Tackling Currency Risk When Purchasing Foreign Bonds
Consider this Scenario
Your friend Lucy is a US resident who bought a British bond at par with a £10,000 value at maturity. The bond was exactly one year from maturity at the time she purchased it and it pays a 2% semi-annual coupon. There are two coupon payments remaining including the payment at maturity.
At the time of purchase the currency exchange rate was $1.40 US Dollars to £1.00 British pounds.
The exchange rate was $1.35 US dollars to £1.00 pounds at the time of the first coupon payment.
The bond will mature today, and the exchange rate is now $1.30 US dollars to £1.00 British pounds.
Lucy believes she made money in US dollar terms on this transaction even though the bond trades in a foreign currency. After all, she bought the bond at par, received two coupon payments and received the proceeds at par.
Did Lucy make money in US dollar terms on this transaction? How much money did she make or lose?

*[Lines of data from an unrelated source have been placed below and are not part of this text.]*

{"formula": "ordered Mg0.2Zn0.8O", "sg": "Cm, No. 8", "case": "(100) in-plane biaxial strain of -0.5%", "xc": "DFT (PBEsol)", "V/N [A^3/atom]": 11.8}
{"formula": "Sn2AuPd2Cu", "sg": "P-3m1, No. 164", "case": "P = 2.5 GPa", "xc": "DFT (r2SCAN)", "DOS near E_F (about ±0.2 eV) [states/eV per atom]": 0.245}
{"formula": "Ga3In3S2Se4", "sg": "Cm, No. 8", "case": "-2% axial strain in the [100] direction", "xc": "DFT-LDA", "reciprocal of the direction-averaged inverse hole effective mass [mₑ]": 0.123, "ΔE vs. the undeformed cell [meV per atom]": 1.102, "tension-positive uniaxial stress [GPa]": -0.751}
{"formula": "RuAg", "sg": "Cmmm", "case": "at 3 GPa", "xc": "AM05", "remark": "doubtful", "net magnetic moment μ [μB per atom]": 0.00}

Computed values

Calculations on HfGeN2 in P-6m2 with PBE (remark: doubtful) yield a density of states within about 0.2 eV of the Fermi level of 0.213 states/eV per atom and a mean Fermi velocity of 2.211 10⁵ m/s. Calculations on rhombohedral antimony (uniaxial strain ε = -1% along [1-100]) with LDA (VWN) (remark: doubtful) yield a density of states within about 0.2 eV of the Fermi level of 0.085 states/eV per atom. With PBE, we obtain for intermetallic TiAl2 in P-3m1 a density of states within about 0.2 eV of the Fermi level of 0.955 states/eV per atom and a mean Fermi velocity of 3.818 10⁵ m/s. Calculations on intermetallic YGa2 in P6/mmm with LDA yield a density of states within about 0.2 eV of the Fermi level of 0.436 states/eV per atom and a mean Fermi velocity of 6.051 10⁵ m/s. With RPBE, we obtain for zinc-blende Sn0.5Ge0.5 ((001)-plane biaxial strain: -0.8%) a density of states within about 0.2 eV of the Fermi level of 0.023 states/eV per atom. With PBEsol, we obtain for AlTiCN in R3m a density of states within about 0.2 eV of the Fermi level of 0.080 states/eV per atom, a shear modulus (Hill average) of 165.6 GPa, a Young's modulus (Hill average) of 406.6 GPa, an elastic constant C11 of 512.3 GPa, an elastic constant C12 of 131.2 GPa and an elastic constant C13 of 108.9 GPa. Calculations on Rh2P in Fm-3m with PBEsol yield a density of states within about 0.2 eV of the Fermi level of 0.310 states/eV per atom, a mean Fermi velocity of 8.758 10⁵ m/s, a shear modulus (Hill average) of 96.23 GPa, a Young's modulus (Hill average) of 256.5 GPa, an elastic constant C11 of 526.5 GPa and an elastic constant C12 of 120.8 GPa. Calculations on silver gold germanide (Ag2AuGe) in F-43m with PBEsol yield a density of states within about 0.2 eV of the Fermi level of 0.189 states/eV per atom, a mean Fermi velocity of 10.58 10⁵ m/s, an elastic constant C11 of 115.7 GPa, an elastic constant C12 of 117.6 GPa and an elastic constant C44 of 35.29 GPa. With LDA, we obtain for Hf3ZrN4 in Pm-3m (on the lattice of Hf3TiN4) a density of states within about 0.2 eV of the Fermi level of 0.294 states/eV per atom. With r2SCAN+D3(BJ), we obtain for TiNbCP in P4/mmm a density of states within about 0.2 eV of the Fermi level of 0.476 states/eV per atom, a mean Fermi velocity of 6.258 10⁵ m/s, a shear modulus (Hill average) of 137.5 GPa, a Young's modulus (Hill average) of 339.4 GPa, an elastic constant C11 of 404.9 GPa and an elastic constant C13 of 72.71 GPa. With PBEsol, we obtain for MoPt in Pmma (remark: doubtful: the average over energy may be far from the value at the Fermi level itself, and can even change the other way) a density of states within about 0.2 eV of the Fermi level of 0.711 states/eV per atom. Calculations on Ru2Si in P-62m with PBEsol yield a density of states within about 0.2 eV of the Fermi level of 0.741 states/eV per atom, a shear modulus (Hill average) of 110.0 GPa, a Young's modulus (Hill average) of 290.7 GPa, an elastic constant C11 of 402.4 GPa, an elastic constant C12 of 255.7 GPa and an elastic constant C13 of 182.9 GPa.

{"formula": "splitting of Rh(CH₂CHCH₂)₃* into co-products Rh(CH₂CHCH₂)₂* and CH₂CHCH₂* on the (111) face of rhodium", "xc": "optB88-vdW//rev-vdW-DF2", "remark": "this method puts whole depositions too far uphill", "reaction energy E_rxn, non-interacting separate adsorbates [eV]": -2.47}
{"formula": "aqueous cleavage of the Si-C bond of Si(OH)3-C2H5 (a cluster model of a low-k film, as made or after a plasma) by F⁻", "case": "3 extra explicit H2O, [etchant] = 1 M, associative pathway", "xc": "ωB97M-V/SMD//B3LYP-D4", "remark": "this method missed its lab check", "Gibbs free energy of the reactant complex relative to the separated reactants at 25 °C [kJ mol⁻¹]": 18.0, "G_rel of the 1st TS (forming Si–F bond, 25 °C, zero at separated reactants) [kJ mol⁻¹]": 56.5, "Gibbs free energy change for forming the intermediate adduct from the separated reactants at 25 °C [kJ mol⁻¹]": 51.8, "ΔG of TS2 vs. separated reactants (Si–C cleavage + H transfer, 25 °C) [kJ mol⁻¹]": 171.1, "Gibbs energy ΔG of the post-reactive complex relative to the reactants at infinite separation (25 °C) [kJ mol⁻¹]": -65.8}
{"formula": "near-interface Si dangling bond (back bonds: 2 Si, 1 O) in a HfO₂/SiO₂/Si(001) stack", "case": "0.5 Å into the Si from interface 4, the lower (001) face of Si against SiO2, total charge +1, reaction: Si-H + H in a bond of the channel → bare Si + H2", "xc": "HSE06 hybrid DFT", "remark": "one path at one site in one model; this method missed its lab check", "initial-state energy relative to the isolated neutral dangling bond, gas-phase H₂ and a hole at the Si valence-band maximum [eV]": -0.73, "transition state (TS) energy with the noninteracting neutral dangling bond, H₂ gas molecule and Si valence-band-edge hole as the reference [eV]": 0.50, "final-state energy relative to the isolated neutral dangling bond, gas-phase H₂ and a hole at the Si VBM [eV]": -0.35}
{"formula": "acetone adsorbed on Si(100)-(2×1), with one Cl on each dimer atom", "case": "coverage 0.85 per nm², intact", "xc": "rev-vdW-DF2//r2SCAN+rVV10", "remark": "not checked against measurements; at best metastable, as a reacted form is lower in r2SCAN+rVV10", "energy of adsorption, negative when adsorption is favorable [eV]": -0.24}
{"formula": "clean W(110)", "case": "reaction [C7H5O]* + HfCp(NMe2)3 → NMe2* + [C7H5O]Hf(C5H5)(NMe2)2* (HfCp(NMe2)3 = (cyclopentadienyl)tris(dimethylamido)hafnium) at a full inhibitor layer of benzaldehyde (bound by benzaldehyde → C7H5O* + ½ H2; 2.0 per nm²), 1.48 nm² periodic slab model", "xc": "r2SCAN+rVV10", "length of the reacting Hf–O bond in the transition-state structure [Å]": 2.41, "length of the reacting Hf–N bond in the transition-state structure [Å]": 2.41, "length of the reacting N–W bond in the transition-state structure [Å]": 2.71}
{"formula": "tetragonal Pd₅InAs", "sg": "P4/mmm, No. 123", "case": "crystal structure from r2SCAN", "xc": "r2SCAN with spin–orbit coupling", "resistivity–mean free path product for transport along a, constant-λ approximation [×10⁻¹⁶ Ω m²]": 38.3, "ρ₀λ product along c (constant mean free path approximation) [×10⁻¹⁶ Ω m²]": 25.3, "constant-mean-free-path ρλ (harmonic mean over the three principal axes) [×10⁻¹⁶ Ω m²]": 32.7}
{"formula": "Al(CH3)2F adsorbed on Al-terminated γ-TiAl(110)", "xc": "rev-vdW-DF2", "adsorption zero-point energy difference, adsorbed minus free state [eV]": 0.01, "Bader charge on the adsorbate (net) [e]": -1.00, "adsorption-induced work function shift Δφ for a surface area of 1.37 nm² per adsorbate [eV]": 0.03, "largest harmonic frequency of the adsorbed species [cm-1]": 3008}
Co4Rh in I4/m / r2SCAN+rVV10 / D(E) averaged from about 0.4 eV below to about 0.4 eV above EF: 0.832 states/eV per atom / spin polarization ratio near the Fermi energy: -65.03 % / maximum spin magnetic moment on a single atom: 2.010 Bohr magnetons
Cd5STe4 in R3m, +1.6% uniaxial strain along [1-100] / r²SCAN / mean atomic volume: 33.3 Å3/atom
W3V2 in R-3m / GAM / mean atomic volume: 14.9 Å3/atom
Zn2Sc in P-62m / SevenNet-0 (machine-learned potential) (remark: doubtful: it relaxed to a cell whose proportions differ from the given one's by over 8%) / G_Hill: 19.70 GPa / polycrystalline Young's modulus (Hill): 54.56 GPa / elastic constant C11: 108.8 GPa / elastic constant C12: 68.69 GPa / elastic constant C13: 68.23 GPa / elastic constant C33: 88.20 GPa
4H-ZnS in P63mc, +3.6% biaxial strain in the (0001) plane / GGA-PBEsol / computed direct gap Eg,dir: 1.779 eV [observed: unstrained ZnS (4H, P63mc): band gap 3.85 eV]
TlAl3P4 in P3m1 / GGA-PBEsol / elastic constant C13: 41.64 GPa / elastic constant C33: 156.7 GPa / elastic constant C44: 31.10 GPa / Hill-averaged Poisson ratio: 0.288 / longitudinal sound speed in the polycrystalline material: 5.770 km s⁻¹ / polycrystalline shear wave velocity: 3.148 km s⁻¹
HgCuLiSiS4 in I-4 / r²SCAN / mean atomic volume: 19.8 Å3/atom
Co2AlGe in P4/mmm, on the lattice of Co2AlSi / HSE (remark: without LO-TO splitting) / highest optical phonon frequency at Γ: 390 1/cm
Mo4NbZr in P-3m1 / GGA-PBEsol / mean atomic volume: 16.4 Å3/atom
MgNb2Sc in P4/mmm / optB86b-vdW / mean atomic volume: 19.1 Å3/atom
ordered In0.25Al0.75As0.5Sb0.25P0.25 in Pm / GGA-PBEsol / lowest q = 0 optical phonon frequency ν_opt (minus sign if imaginary): 41.50 1/cm
CsLuScF7 in Amm2 / GGA-PBEsol / enthalpy of formation: -3.80 eV/atom
lanthanum orthoantimonate (LaSbO4) in I41/a / SevenNet-l3i5 (machine-learned potential) / lowest q = 0 optical phonon frequency ν_opt (minus sign if imaginary): 77.86 1/cm
ZrGeO4 in Cmmm, at 2 GPa / GGA-PBEsol / computed direct gap Eg,dir: 1.380 eV
AgScSe2 in R3m, under uniaxial strain of -1.5% in the [0001] direction / MS-B86bl / mean atomic volume: 24.1 Å3/atom
Al2Co3V in P4/mmm, under uniaxial strain of +2.4% in the [001] direction / HSE / computed band-gap energy: 0.00 eV
ordered ZnS0.5Te0.5 in P3m1 / GGA-PBEsol / mean atomic volume: 23.4 Å3/atom
ZnCu2GeTe4 in I-42m, +1.5% strain along [100], no Poisson relaxation / r²SCAN / mean nearest-neighbor separation: 2.593 Å / shortest Cu–X distance (X in the first shell): 2.567 Å / maximum first-shell Cu–neighbour separation r_max: 2.567 Å
SiAsH in R3m, in the SiPH lattice / r2SCANh / computed direct gap Eg,dir: 3.779 eV
Ta2V in P-3m1 / AM05 / D(E) averaged from about 0.2 eV below to about 0.2 eV above EF: 1.524 states/eV per atom / ⟨vF⟩: 3.175 10⁵ m/s
Y6Ge3Se2S in C2/m, (001) in-plane biaxial strain of +1.5% / HSE / D(E) averaged from about 0.4 eV below to about 0.4 eV above EF: 0.143 states/eV per atom / strain energy: 4.559 meV atom⁻¹ / average in-plane stress (tensile positive): 1.988 GPa
Ni2RhTa in P4/mmm / GGA-PBEsol / D(E) averaged from about 0.2 eV below to about 0.2 eV above EF: 0.361 states/eV per atom / ⟨vF⟩: 2.503 10⁵ m/s / G_Hill: 126.3 GPa / polycrystalline Young's modulus (Hill): 326.0 GPa / elastic constant C11: 391.9 GPa / elastic constant C12: 217.8 GPa
CsH2N in Cm, (100) in-plane biaxial strain of +2% / HSE / computed direct gap Eg,dir: 3.132 eV / strain energy: 0.485 meV atom⁻¹ / average in-plane stress (tensile positive): 0.300 GPa
Sr2Pd3 in Immm / BEEF-vdW / D(E) averaged from about 0.2 eV below to about 0.2 eV above EF: 0.377 states/eV per atom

Compound, System, Theory, Remark, Site-projected s spin magnetisation (PAW sphere) [electrons], p spin population ρ_p inside the atom's PAW sphere [electrons], on-site d spin population (PAW sphere) [electrons]
InGaZnO4 in a low-density amorphous state at 4.75 g/cm³, "Ga atom (neighbours O at 1.87, 1.90 and 1.92 Å; nearest metal Ga at 2.81 Å; 1.77 Å from the defect) with the most spin in its sphere at an O vacancy (charge +1; the missing O was bonded to 1 Ga and 2 Zn; nearest metals Ga at 1.8 Å, Zn at 2.6 Å, Zn at 2.8 Å, In at 3.0 Å and Ga at 3.7 Å)", HSE06 on r²SCAN geometries, a learned potential made the glass; this form is never the stable one in HSE06, 0.157, 0.117, 0.008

Computed values

* the reaction Al(CH3)2Cl* → Al(CH3)2* + Cl* on Al-terminated θ-CuAl2(001) precovered with 2.2 acac per nm², 1.83 nm² cell, acac: acetylacetonate: RPBE//rev-vdW-DF2 (remark: the surface itself rearranges; the layer has a lower arrangement that the search missed; the saddle has no imaginary mode on a rigid slab; the reactant is unbound in this method, so this means little) activation energy (Ea) relative to the adsorbed reactant state 0.98 eV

- Lucy lost a total of $200 on the transaction
- Lucy lost a total of $735 on the transaction
- Lucy gained a total of $200 on the transaction
- Lucy gained a total of $735 on the transaction
B is the best answer.
Lucy purchased the bond for £10,000 or $14,000 (£10,000 x $1.40) since £1 = $1.4 US Dollars
Lucy received a coupon payment for £100 (£10,000 x 0.02 /2 = £100). Converting to US dollars, she received $135 (£100 x $1.35 = $135).
Lucy received maturity proceeds of £10,000 or $13,000 (£10,000 x $1.30) and a coupon payment of £100 or $130 (£100 x $1.30 = $130).
Lucy paid $14,000 and received $13,000 in maturity proceeds and $265 ($130 + $135) in coupon payments. So, Lucy lost $735 on the transaction due to changes in the exchange rate.
An investor is subject to currency risk whenever they own an investment that is denominated in a foreign currency. In this example, Lucy lost money on the transaction solely due to the change in exchange rates between US dollars and British pounds.
US Investors can avoid currency risk in foreign bonds by purchasing dollar denominated foreign bonds. Investors can also hedge against currency movements by using options strategies, but these types of strategies are typically very complex and prohibitively expensive for a non-institutional investor. Lucy should consider working with a financial advisor who can help her understand the different risks in her portfolio.